The top 5 reasons to invest in dividend stocks are:

1. Dividend stocks are easy to analyze. The dividend discount model DDM can be used to evaluate the expected long term return rate for the investment. Other models to evaluate the stock values exist but they require much more effort to apply. In fact, the only thing easier than the DDM is buying stocks or index funds without any analysis of the expected return. This, however, is not investing but speculation.

2. Dividend stocks have a higher long term return than non-dividend stocks. It is well documented that large companies paying dividends have historically been much better investment than companies that do not pay dividends. For example, Jeremy J. Siegel notes

“The top dividend yielders are hands-down winners.

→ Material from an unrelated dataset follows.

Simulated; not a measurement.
{"material": "amorphous Ga₃₀Ge₃₀W₂₀Zn₂₀ oxide", "nominal_atomic_percent": {"Ga": 10.53, "Ge": 10.53, "O": 64.91, "W": 7.02, "Zn": 7.02}, "how_its_cells_were_made": "The learned potential PET-MAD-S 1.6 cooled 6 melts of about 99 atoms (starting temperature 3000 to 3600 K) at 66 to 79 K/ps, with its pressure corrected to DFT's, to 45% of their starting temperature, and then to 300 K in a few ps. VASP, in r²SCAN+rVV10 without spin, then relaxed each glass's atoms and volume at 0 K. Springs kept the hot anions from pairing. So fast a quench leaves more disorder than a real glass has, and the composition may really crystallise or unmix.", "cell": "Number 6 of 6. One cell's values scatter about the glass's.", "atoms_in_the_cell": {"Ga": 10, "Ge": 11, "O": 65, "W": 7, "Zn": 7}, "structure": {"method": "A learned potential's quench, last relaxed in r²SCAN+rVV10 by our DFT code.", "cubic_cell_side_angstrom": 11.027, "positions_angstrom": {"Ga": [[8.84, 3.21, 5.74], [5.88, 1.35, 5.66], [4.26, 3.35, 4.15], [10.31, 10.36, 8.46], [6.62, 1.99, 9.11], [0.92, 2.15, 4.83], [5.54, 0.21, 2.69], [1.72, 10.83, 6.93], [7.64, 4.74, 9.67], [9.73, 6.68, 0.81]], "Ge": [[3.61, 1.02, 9.34], [2.75, 9.36, 2.12], [10.83, 2.5, 7.78], [6.1, 4.36, 6.84], [0.58, 9.05, 11.0], [9.04, 3.36, 0.6], [3.51, 8.85, 10.15], [1.88, 3.34, 9.73], [7.14, 10.33, 7.98], [4.61, 9.28, 6.11], [10.65, 2.12, 2.16]], "O": [[6.13, 9.04, 6.96], [5.84, 6.09, 6.96], [4.6, 7.92, 4.94], [6.3, 0.81, 7.44], [2.44, 8.28, 3.48], [9.16, 2.56, 7.43], [5.81, 0.3, 0.85], [5.07, 3.11, 6.12], [1.88, 4.32, 0.21], [2.96, 3.91, 8.52], [9.06, 4.99, 8.4], [0.46, 6.52, 7.94], [0.99, 2.67, 3.03], [7.6, 7.36, 4.21], [4.16, 10.42, 9.75], [6.13, 9.46, 3.08], [6.86, 6.32, 9.78], [7.51, 0.42, 9.55], [2.47, 6.87, 6.0], [8.4, 10.26, 0.87], [3.62, 8.51, 0.86], [10.19, 5.77, 2.48], [3.1, 6.14, 2.27], [10.58, 7.57, 4.75], [6.91, 9.16, 9.29], [4.66, 5.08, 0.16], [0.37, 9.39, 7.2], [9.97, 4.76, 5.22], [6.3, 8.61, 0.61], [2.27, 1.69, 10.27], [9.06, 3.03, 2.34], [8.48, 7.7, 1.66], [1.41, 0.34, 5.2], [1.5, 5.59, 4.09], [4.93, 2.04, 9.71], [3.89, 3.42, 2.3], [1.36, 10.01, 1.25], [4.19, 5.22, 4.49], [7.46, 4.47, 5.71], [2.84, 2.53, 4.96], [3.07, 9.33, 6.98], [10.52, 2.36, 0.41], [4.36, 7.54, 9.47], [8.87, 10.07, 4.69], [10.43, 10.02, 10.2], [8.83, 7.43, 6.95], [5.23, 1.73, 3.87], [1.81, 8.78, 9.66], [0.22, 3.45, 9.19], [0.86, 3.03, 6.49], [7.69, 3.04, 10.53], [7.68, 1.67, 5.25], [0.31, 0.8, 8.0], [9.06, 5.06, 0.14], [10.18, 0.51, 2.73], [7.43, 0.67, 2.9], [0.31, 7.52, 0.71], [8.81, 10.19, 7.42], [4.76, 10.83, 5.35], [3.64, 10.76, 2.71], [3.05, 0.98, 7.65], [9.52, 7.39, 9.83], [10.0, 2.02, 4.77], [6.65, 3.7, 8.36], [5.84, 6.62, 2.2]], "W": [[6.96, 7.9, 2.63], [10.78, 5.93, 4.14], [3.2, 6.76, 4.42], [8.79, 0.65, 3.99], [9.76, 6.6, 8.28], [3.35, 4.74, 1.25], [6.95, 10.21, 11.02]], "Zn": [[7.4, 6.53, 5.83], [2.9, 2.93, 6.91], [9.82, 8.96, 5.95], [5.55, 6.84, 0.07], [6.04, 7.47, 8.44], [3.17, 0.59, 4.39], [1.75, 7.93, 7.57]]}}, "density": {"method": "The volume that VASP's r²SCAN+rVV10 gave after the learned potential's quench.", "known_error": "It was 4% from the measured density (root mean square) in 45 oxide glasses and dense films.", "g_per_cm3": 5.3}, "thermal_conductivity": {"method": "Calculated by the harmonic theory of Allen and Feldman, in r²SCAN+rVV10 without spin, by our plane-wave PAW DFT code. That relaxed the cell's atoms again at its volume, to 0.003 eV/Å, and found its force constants by perturbation theory, at 500 eV and Γ. They were interpolated to 4×4×4 wavevectors, with the long-ranged forces of the Born charges. A mode's diffusivity sums its couplings to the others by the heat flux, and we gave that sum's delta function a Gaussian's standard deviation of 1.1 meV, which is four spacings of the lower half of the modes. The modes have Bose–Einstein statistics, and the structure is frozen at every temperature. Anharmonicity, the long free paths of sound waves, any electrons' heat and a film's interfaces are left out.", "known_error": "It usually reads low, and it failed its check on films. For about 55 bulk oxide glasses at room temperature, it gave a median 0.8 of the measured value, and 0.65 to 1.1 for eight in ten. About a quarter of those were measured as diffusivities, which we multiplied by our own heat capacities. For 19 oxide and nitride films the median was 0.8 too, but that range was 0.5 to 1.6, and it predicted the changes between one laboratory's films no better than assuming none. In–Zn and In–Ga–Zn oxides read 0.45 to 0.75, and no oxide of Hf or Zr could be checked. Other temperatures are nearly unchecked, and the cold values can be much lower still, as Si₃N₄'s was at 100 K.", "at_300_k_w_per_m_k": 0.603, "along_x_y_and_z_at_300_k_w_per_m_k": [0.588, 0.59, 0.631], "by_temperature_w_per_m_k": {"100 K": 0.356, "150 K": 0.459, "200 K": 0.525, "250 K": 0.57, "300 K": 0.603, "400 K": 0.646, "500 K": 0.671, "600 K": 0.687}}, "dielectric_response": {"method": "Perturbation theory in r²SCAN+rVV10 by our DFT code, on a shifted 2×2×2 mesh, with the ions' part from the harmonic modes at Γ. One soft mode can dominate that part in a cell.", "known_error": "These weren't themselves checked against measurements. In 356 oxide cells both constants were a median 2% above those of a method in VASP, whose static constant erred by about 25% against measured oxides. That one was 1.6 to 1.8 times too high for five of nine films with much La or Zr, and only 0.4 to 0.6 of the four highest measured constants, those of Nb₂O₅, SrTa₂O₆, LaLuO₃ and a bismuth borate.", "electronic_dielectric_constant": 3.37, "static_dielectric_constant": 8.52, "mean_born_charges_e": {"Ga": 3.23, "Ge": 3.31, "O": -1.8, "W": 4.57, "Zn": 2.29}}, "run_times": ["r²SCAN+rVV10 relaxation, perturbation theory with a field and Allen–Feldman sums in our DFT code (100 atoms): 646 s on 16 vCPUs (AMD EPYC)."]}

If an investor had put $1,000 in a portfolio of the 100 highest-yielding stocks on January 1, 1957, by December 1, 2009, he would have accumulated more than $450,000 (assuming all dividends were reinvested). That’s a hefty annualized return of 12.5%, an average of almost 2.5 percentage points per year greater than the return on the S&P index. That same $1,000 invested in the 100 lowest-yielding stocks returned only 8.8% per year.”

The difference between high and low dividend payers is staggering 4%. Even larger difference between dividend and non dividend stocks is noted by Neil McCarthy:

“Since the beginning of 1972, dividend-paying stocks within the S&P 500 Index have returned an average of 8.76% per year as of March 31, 2010, compared to non-dividend payers’ average 1.90% return over the same period

3. Dividend paying companies have owner friendly management. The management of dividend stock companies is interested in rewarding their owners as opposed to seeking growth such for growths sake. Stock market is full of stories of companies making silly investments in an effort to keep the growth, stock price, and value of management options on the fast track. Money given to investors leaves less money for the management to burn which keeps the company lean and mean! Let’s face it: after the corporations reach a certain size, they become money making machines with healthy profits but limited growth opportunities.

3. It feels nice to get cash. Enough said.

4. Dividend income is easy to quantify. If dividend income is greater than expenses, one is financially independent. Dividend stream is easy to keep track of and a much better indicator of financial health than the widely fluctuating market value.

5. Dividend based portfolio does not require selling stocks. There are benefits in not touching the principal and just living of the dividends. The main advantage is that one does not have to worry about selling stocks during bear markets.